EXERCISE INSTRUCTIONS >> Every entry must be output exactly as it is written.

Saved data entries >>
{"compound": "Cs2In2Br5", "space_group": "Ima2, orthorhombic", "method": "r2SCAN+rVV10", "volume [Å³/atom]": 40.6}
{"compound": "Cr7Se8", "space_group": "C2/m, monoclinic", "measured": "volume = 18.64 Å³/atom (diffraction)", "method": "r2SCAN meta-GGA", "volume [Å³/atom]": 19.6}
{"compound": "Bi4Ta3O14", "space_group": "C2/c, monoclinic", "measured": "volume = 14.08 Å³/atom (293 K, diffraction)", "method": "r2SCAN meta-GGA", "volume [Å³/atom]": 14.0}
{"compound": "Nb4Ga2N", "space_group": "Pbam", "method": "r2SCAN meta-GGA", "volume [Å³/atom]": 15.7}
{"compound": "Y2H2S", "space_group": "P-3m1, trigonal", "method": "r2SCAN meta-GGA", "volume [Å³/atom]": 15.5}
{"compound": "Ti4FeGe3", "space_group": "I4/mcm, tetragonal", "method": "r2SCAN meta-GGA", "volume [Å³/atom]": 15.2}
{"compound": "Li7CmO6", "space_group": "P1", "method": "r2SCAN meta-GGA", "volume [Å³/atom]": 10.1}
{"compound": "Zr6Zn23", "space_group": "Fm-3m, cubic", "method": "r2SCAN meta-GGA", "volume [Å³/atom]": 15.5}
{"compound": "Sr2YCr3O8", "space_group": "P4/mmm, tetragonal", "method": "r2SCAN+U", "volume [Å³/atom]": 12.1}
{"compound": "CsNa2TlF6", "space_group": "R3", "method": "r2SCAN meta-GGA", "volume [Å³/atom]": 16.9}
{"compound": "MgTiSiO5", "space_group": "Cc", "method": "r2SCAN meta-GGA", "volume [Å³/atom]": 11.1}
{"compound": "Rh2AuIn", "space_group": "P4/mmm, tetragonal", "method": "r2SCAN meta-GGA", "volume [Å³/atom]": 16.0}
{"compound": "BaSrNi4Sn2", "space_group": "P-6m2", "method": "r2SCAN meta-GGA", "volume [Å³/atom]": 22.4}
{"compound": "BaPtAuZn2", "space_group": "I4mm, tetragonal", "method": "r2SCAN meta-GGA", "volume [Å³/atom]": 21.9}
{"compound": "La3Ni4P4O2", "space_group": "I4/mmm, tetragonal", "method": "r2SCAN meta-GGA", "volume [Å³/atom]": 16.3}
{"compound": "TaNbWMo", "space_group": "P4mm", "method": "r2SCAN meta-GGA", "volume [Å³/atom]": 16.7}
{"compound": "Na2Sc2USe6", "space_group": "C2/m, monoclinic", "method": "r2SCAN+rVV10", "volume [Å³/atom]": 25.6}
{"compound": "GdY3Au4", "space_group": "Pm", "method": "r2SCAN meta-GGA", "volume [Å³/atom]": 24.0}
{"compound": "CuCr5Se8", "space_group": "F-43m, cubic", "method": "r2SCAN meta-GGA", "volume [Å³/atom]": 20.6}
{"compound": "Zr3InS", "space_group": "Cmcm, orthorhombic", "method": "r2SCAN meta-GGA", "volume [Å³/atom]": 21.1}
{"compound": "La5Mg2Ru3", "space_group": "I213, cubic", "method": "r2SCAN meta-GGA", "volume [Å³/atom]": 25.5}
{"compound": "HfNb2Mn3", "space_group": "P4/mmm, tetragonal", "method": "r2SCAN meta-GGA", "volume [Å³/atom]": 14.6}
{"compound": "La3Rh2B2N3", "space_group": "I4/mmm, tetragonal", "method": "r2SCAN meta-GGA", "volume [Å³/atom]": 15.0}
{"compound": "Nd2Mn3Sb4S12", "space_group": "P-1, triclinic", "measured": "Nd2Mn3Sb4S12 (C2/m): volume = 22.25 Å³/atom (293 K, diffraction)", "method": "r2SCAN meta-GGA", "volume [Å³/atom]": 22.4}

SOLUTION TO THIS TASK >>
{"compound": "Cs2In2Br5", "space_group": "Ima2, orthorhombic", "method": "r2SCAN+rVV10", "volume [Å³/atom]": 40.6}
{"compound": "Cr7Se8", "space_group": "C2/m, monoclinic", "measured": "volume = 18.64 Å³/atom (diffraction)", "method": "r2SCAN meta-GGA", "volume [Å³/atom]": 19.6}
{"compound": "Bi4Ta3O14", "space_group": "C2/c, monoclinic", "measured": "volume = 14.08 Å³/atom (293 K, diffraction)", "method": "r2SCAN meta-GGA", "volume [Å³/atom]": 14.0}
{"compound": "Nb4Ga2N", "space_group": "Pbam", "method": "r2SCAN meta-GGA", "volume [Å³/atom]": 15.7}
{"compound": "Y2H2S", "space_group": "P-3m1, trigonal", "method": "r2SCAN meta-GGA", "volume [Å³/atom]": 15.5}
{"compound": "Ti4FeGe3", "space_group": "I4/mcm, tetragonal", "method": "r2SCAN meta-GGA", "volume [Å³/atom]": 15.2}
{"compound": "Li7CmO6", "space_group": "P1", "method": "r2SCAN meta-GGA", "volume [Å³/atom]": 10.1}
{"compound": "Zr6Zn23", "space_group": "Fm-3m, cubic", "method": "r2SCAN meta-GGA", "volume [Å³/atom]": 15.5}
{"compound": "Sr2YCr3O8", "space_group": "P4/mmm, tetragonal", "method": "r2SCAN+U", "volume [Å³/atom]": 12.1}
{"compound": "CsNa2TlF6", "space_group": "R3", "method": "r2SCAN meta-GGA", "volume [Å³/atom]": 16.9}
{"compound": "MgTiSiO5", "space_group": "Cc", "method": "r2SCAN meta-GGA", "volume [Å³/atom]": 11.1}
{"compound": "Rh2AuIn", "space_group": "P4/mmm, tetragonal", "method": "r2SCAN meta-GGA", "volume [Å³/atom]": 16.0}
{"compound": "BaSrNi4Sn2", "space_group": "P-6m2", "method": "r2SCAN meta-GGA", "volume [Å³/atom]": 22.4}
{"compound": "BaPtAuZn2", "space_group": "I4mm, tetragonal", "method": "r2SCAN meta-GGA", "volume [Å³/atom]": 21.9}
{"compound": "La3Ni4P4O2", "space_group": "I4/mmm, tetragonal", "method": "r2SCAN meta-GGA", "volume [Å³/atom]": 16.3}
{"compound": "TaNbWMo", "space_group": "P4mm", "method": "r2SCAN meta-GGA", "volume [Å³/atom]": 16.7}
{"compound": "Na2Sc2USe6", "space_group": "C2/m, monoclinic", "method": "r2SCAN+rVV10", "volume [Å³/atom]": 25.6}
{"compound": "GdY3Au4", "space_group": "Pm", "method": "r2SCAN meta-GGA", "volume [Å³/atom]": 24.0}
{"compound": "CuCr5Se8", "space_group": "F-43m, cubic", "method": "r2SCAN meta-GGA", "volume [Å³/atom]": 20.6}
{"compound": "Zr3InS", "space_group": "Cmcm, orthorhombic", "method": "r2SCAN meta-GGA", "volume [Å³/atom]": 21.1}
{"compound": "La5Mg2Ru3", "space_group": "I213, cubic", "method": "r2SCAN meta-GGA", "volume [Å³/atom]": 25.5}
{"compound": "HfNb2Mn3", "space_group": "P4/mmm, tetragonal", "method": "r2SCAN meta-GGA", "volume [Å³/atom]": 14.6}
{"compound": "La3Rh2B2N3", "space_group": "I4/mmm, tetragonal", "method": "r2SCAN meta-GGA", "volume [Å³/atom]": 15.0}
{"compound": "Nd2Mn3Sb4S12", "space_group": "P-1, triclinic", "measured": "Nd2Mn3Sb4S12 (C2/m): volume = 22.25 Å³/atom (293 K, diffraction)", "method": "r2SCAN meta-GGA", "volume [Å³/atom]": 22.4}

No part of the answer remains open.